To Americans, that might sound totally reasonable — our minimum wage is $7.25, and a proposal to raise it to $10.10 per hour is already controversial. A $25 wage, then, sounds utterly ridiculous.
Plus, if a $10.10 minimum wage would potentially push half a million people out of work, as the Congressional Budget Office has estimated, wouldn't a wage more than twice that high push millions out of their jobs?
But as it turns out, Switzerland's nearly $25 minimum wage proposal wouldn't exactly have paid workers nearly $25 per hour. When adjusting for purchasing power parity, the wage was $14 an hour, according to Bloomberg — still high by American standards, but not unheard-of: Seattle is planning to phase in a $15-per-hour minimum wage, for example.
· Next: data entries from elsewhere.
When CdI2-type MgBr2 (space group P-3m1) is calculated with Boltzmann equation in r2SCAN+rVV10, the off-diagonal fraction κOD/κL at room temperature (BTE, r2SCAN) is 2.00 %, the ratio of largest to smallest principal lattice thermal conductivity at room temperature from the phonon Boltzmann equation at the r²SCAN level is 6.45, the lowest principal lattice thermal conductivity at room temperature from the phonon Boltzmann equation with r2SCAN force constants is 0.96 W/(m K), the average relative linewidth ⟨Γ/ω⟩ at room temperature from the r2SCAN phonon Boltzmann equation is 4.20 % and the directionally averaged lattice thermal conductivity κL at room temperature from the r2SCAN phonon BTE is 4.44 W/(m K).
We ran r2SCAN+rVV10 on half-Heusler VRuSb and found that its ω_max(Γ) without LO-TO splitting is 243 cm⁻¹, its phonon frequency ω of the strongest Raman-active mode with 120 < ω < 400 cm⁻¹ is 199 cm⁻¹, its Raman scattering efficiency of the strongest peak in the 120–400 cm⁻¹ range is 11261.7 10⁻⁹ per cm and steradian, its peak area of the strongest Raman mode in the 120–400 cm⁻¹ region normalized to the area of the entire spectrum is 94 % and its combined scattering efficiency of all Raman peaks from 120 to 400 cm⁻¹ (longitudinal optical phonons omitted) is 12000.6 10⁻⁹ per cm and steradian.
When tetragonal Ge2 O6 Ti1 (space group P42/mnm) is calculated with r2SCAN+U+rVV10, the shear elastic modulus is 138 GPa and the tensile modulus is 350 GPa.
We ran r2SCANh on BaAuO2 (space group C2/m) and found that its optical dielectric constant is 5.04, its lowest optical phonon frequency at Γ is 47 cm⁻¹ and its highest zone-centre vibrational frequency including the LO shift is 654 cm⁻¹.
We ran DD-r2SCANH with spin-orbit coupling on chalcopyrite BeSiAs2 (space group I-42d) and found that its calculated band gap Eg is 1.69 eV.
We ran DFT-r2SCAN on monoclinic O9 P2 Ti2 (space group C2/m) and found that its volume is 11.5 Å³/atom. In the lab, O9 P2 Ti2 (P-1) shows a volume of 14.88 Å³/atom (diffraction).
We ran DFT-r2SCAN on hexagonal Cs2 O6 S2 (space group P63mc) and found that its magnetic moment per atom is 0.00 μB per atom.
When monoclinic Ga1 Ge1 Mn2 (space group P21) is calculated with DFT-r2SCAN, the bulk modulus K is 80 GPa.
We ran r2SCAN+U on the (130) facet of monoclinic MnGeO3 and found that its specific surface energy is 0.85 J/m².
We ran DFT-r2SCAN on the (011) surface of CaGa2S4 (space group Fddd) and found that its specific surface energy is 0.46 J/m².
We ran DFT-HSE06 on α-KHoW2O8 and found that its ε(0) is 12.8.
We ran mBJ on orthorhombic Ag2 Ge1 Se4 Sr1 (space group I222) and found that its calculated TB-mBJ direct–fundamental bandgap difference ΔEg is 0.00 eV.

This is another example of why purchasing power parity is important when considering price figures from other countries. As Matt Yglesias explained in April, exchange rates only go so far in converting one country's prices to another's. They can give you the US-dollar equivalent of what a franc is worth, but not of the difference between what you can buy with a dollar's worth of francs in Switzerland versus a dollar in the US.
It's similar to how earning $7.25 per hour in New York City is more painful than earning $7.25 in a cheaper place, like a small town in South Dakota — the cost of living in one place is far higher than the other. In other words, a dollar is not always a dollar, even in the US.
But the new Swiss minimum wage — which would have been the highest in the world — would also have been a big jump for a country that has no national minimum wage. And businesses in Switzerland made similar protests as those that US businesses make about new minimum wages: that is, that it would have forced them to hire less and even let workers go.
Corrected. This article initially said the proposed minimum wage was 23 Swiss francs.